Fidelis Investors has closed a Residential Transition Loan (RTL) securitization at $143.93 million, underscoring investor enthusiasm for housing, even during a period of economic uncertainty.
The two-year revolver, known as FIDL 2026-RTL1, involved 29 distinct lenders and was led by Fidelis' subsidiary Unitas Funding, LLC. A total of 330 RTls backed the securitization. FIDL 2026-RTL1 includes a mix of new and repeat investors.
Jefferies is acting as the bookruner and lead manager on the deal.
The move, which marks Fidelis' third RTL closing, speaks to the faith that investors have in the long-term fundamentals in the housing rehabilitation financing sector, according to the New York-based firm. This matches the need to find "stronger returns" on reliable assets, according to Fidelis.
"The launch of our third RTL securitization demonstrates not just how much faith investors have in this asset class backed by real, tangible assets, but how RTLs have quickly become a more institutionally embraced asset class," Michael Tessitore, managing partner at Fidelis, said in a statement.
"Investors realize just how serious our country's affordable housing shortage is and see the opportunity to support housing rehabilitation financing as one that tackles a national challenge while delivering reliable returns."
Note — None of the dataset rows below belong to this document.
According to r2SCAN, orthorhombic TlTcO4 (Pnma) has an E_form of -1.46 eV per atom.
DFT results

According to r2SCAN+rVV10, yttrium sulfide (Ia-3) has a gap slope with pressure of -30.7 meV/GPa, a calculated gap slope with log volume of 2.15 eV, a calculated least direct gap slope with log volume of 2.15 eV and a hydrostatic bulk modulus of 69.9 GPa. At the r²SCAN level, SrIr<sub>2</sub>Si<sub>2</sub> (P4/nmm) shows a states at the Fermi level per eV per atom of its element (Sr 4d) of 0.35, a states at the Fermi level per eV per atom of its element (Ir 5d) of 0.37 and a states at the Fermi level per eV per atom of its element (Si 3p) of 0.32. At the r²SCAN level, Sr2Cu3AuAs4 (P-4m2) shows a states at Fermi level with spin-orbit coupling of 0.37 per eV per atom. At the r²SCAN level, ordered Zn<sub>2</sub>Ga<sub>0.5</sub>Al<sub>2.5</sub> (C2/m) shows a unscreened plasma energy of free electrons of 10.98 eV, a least unscreened plasma energy over polarisations of 9.39 eV, a lowest plasmon of 14.32 eV, a plasmonic quality −ε1/ε2 at 633 nm of 2.7, a sunlight absorbed by an opaque piece of 8 % and a daylight through a 10 nm film of 10 %. According to r²SCAN, CaMg10Ag2 (Fmmm) has a mean Bader basin volume (Ca) of 17.1 Å³, a mean Bader basin volume (Mg) of 14.9 Å³ and a mean Bader basin volume (Ag) of 44.4 Å³. At the r²SCAN level, AuTaF<sub>6</sub> (R-3) shows a hole mass (in the ab plane) of 6.4 m_e and a hole mass (along c) of 3.7 m_e. At the r2SCAN+U level, NaCoF6 (R-3m) shows an energy above hull of 19 meV/atom and a density of 3.41 g/cm³. According to r2SCAN+U, Na<sub>2</sub>PuBr<sub>2</sub>Cl<sub>4</sub> (C2/m) has a net moment of 0.44 μB per atom.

Si migration along the Si¹⁺–O–Si⁴⁺ path at the Si(111)/SiO₂ interface (model A, across 17, ∠Si–O–Si = 139°) by HSE06 (VASP, on relaxed structures, arrangements: 3) → E_form vs. the atom in crystalline Si 3.47 eV
P migration along the Si²⁺–O–Si²⁺ path at the Si(110)/SiO₂ interface (model A, across 24, Si–O–Si angle of 146°) by DFT-HSE06 → E_form vs. the atom in crystalline Si 3.95 eV, E_final − E_initial for the jump 0.860 eV, migration barrier 1.09 eV
Ge moving along the O-Si⁴⁺-O linkage at the boundary of SiO₂ with (110)-oriented silicon (structure D, around site 16, 129° and 152° Si-O-Si bridges) by HSE06 (VASP, on a learned potential's structure, mesh: 2) → E_form vs. the atom in crystalline Si 3.68 eV
O hop via Si(0)-Si(1+)-O (Si(001)/SiO₂ interface, model A, entry no. 16, r(Si-Si) = 2.34 Å, θ(Si-O-Si) = 139°) by r2SCAN (VASP, on a learned potential's structure, mesh: 4) → E_form vs. the atom in crystalline Si -0.36 eV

Formula, Space group, Case, measured, Functional, Remark, Volume per atom [Å³ per atom]
FeRu3, "I4/mmm, #139", -, -, r2SCAN meta-GGA, not the ground state, 13.2
Ti2TaVGe2, "Immm, #71", -, -, r2SCAN meta-GGA, -, 15.9
Pd2AuTe6, P-31m, -, -, r2SCAN meta-GGA, -, 25.4
B1 LaSb, -, -, volume = 33.93 Å³/atom (diffraction), r2SCAN meta-GGA, -, 35.3
MnCoNi14, "Amm2, #38", -, -, r2SCAN meta-GGA, -, 10.7
Ca2FeO3Cl, "P4/nmm, #129", -1% biaxial strain parallel to (001), unstrained Ca2FeO3Cl (P4/nmm): volume = 14.44 Å³/atom (diffraction), SevenNet-l3i5 (machine-learned potential), -, 15.0
ScNbF8, Amm2, -, -, HSE06+D3, -, 12.1
YGaBr6, "Fm-3m, #225", -, -, HSE06 hybrid DFT, -, 37.4
Cs2IrF6, "Fm-3m, #225", -, "Cs2IrF6 (P-3m1): volume = 18.78 Å³/atom (296 K, diffraction)", r2SCAN meta-GGA, -, 20.3
LaIrAs, I41md, -, -, DFT (PBEsol), -, 21.6
BiAgSeTe, "R-3m, #166", -, -, MACE-MPA-0+D3(BJ) (machine-learned potential), -, 28.2
Ga3AlN2As2, Pm, -, -, PET-OMat-S (machine-learned potential), -, 16.8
Calculated properties

## cubic SrZr$_3$O$_4$F$_6$ (space group No. 225)
DFT-r2SCAN results
r2SCAN gap without the coupling: 5.23 eV

## monoclinic C$_{20}$H$_{14}$F$_2$ (space group No. 14)
DFT-r2SCAN results
r2SCAN gap without the coupling: 2.54 eV

## monoclinic C$_8$H$_8$CdN$_4$S$_2$ (space group No. 15)
DFT-r2SCAN results
r2SCAN gap without the coupling: 3.63 eV

## NaAu2PSe4 (space group I222)
DFT-r2SCAN results
r2SCAN gap without the coupling: 1.13 eV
Calculated properties

a (001)-oriented MoTi2 surface in I4/mmm (9.4 Å film) was studied in r²SCAN, where its density of states within about 0.2 eV of the Fermi energy equals 1.388 states/eV per atom.
Within r²SCAN, Be2Si2As3P in Pm is found to have a ρ_calc of 3.702 g/cm^3, a mean distance to the closest neighbouring atom of 2.241 Å, a cell length a of 5.279 Å, a b-axis lattice constant of 3.749 Å, a c-axis lattice parameter of 7.478 Å and a conventional-cell β of 90.02 degrees.
a (11-20)-oriented Au2TlKTe2 surface in P-3m1 (7.0 Å film) was studied in r²SCAN, where its mean distance to the closest neighbouring atom equals 2.875 Å, its slab thickness between the outermost nuclei equals 5.165 Å and its smallest interatomic separation equals 2.617 Å.
Within r2SCAN+rVV10, a (100)-oriented Ti5Si surface in Cmmm (3.9 Å film) is found to have a density of states within about 0.2 eV of the Fermi energy of 1.386 states/eV per atom.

The housing shortage in the U.S. varies depending on who you ask. For example, Zillow estimatedthat the deficit reached 4.7 million units by the summer of 2025, with McKinsey projecting the shortfall to be at 8.2 million units in 2023 and possibly increasing to 9.6 million by 2035. But House Republicans are taking it to another level, claiming the gap is already at a staggering 20.1 million units.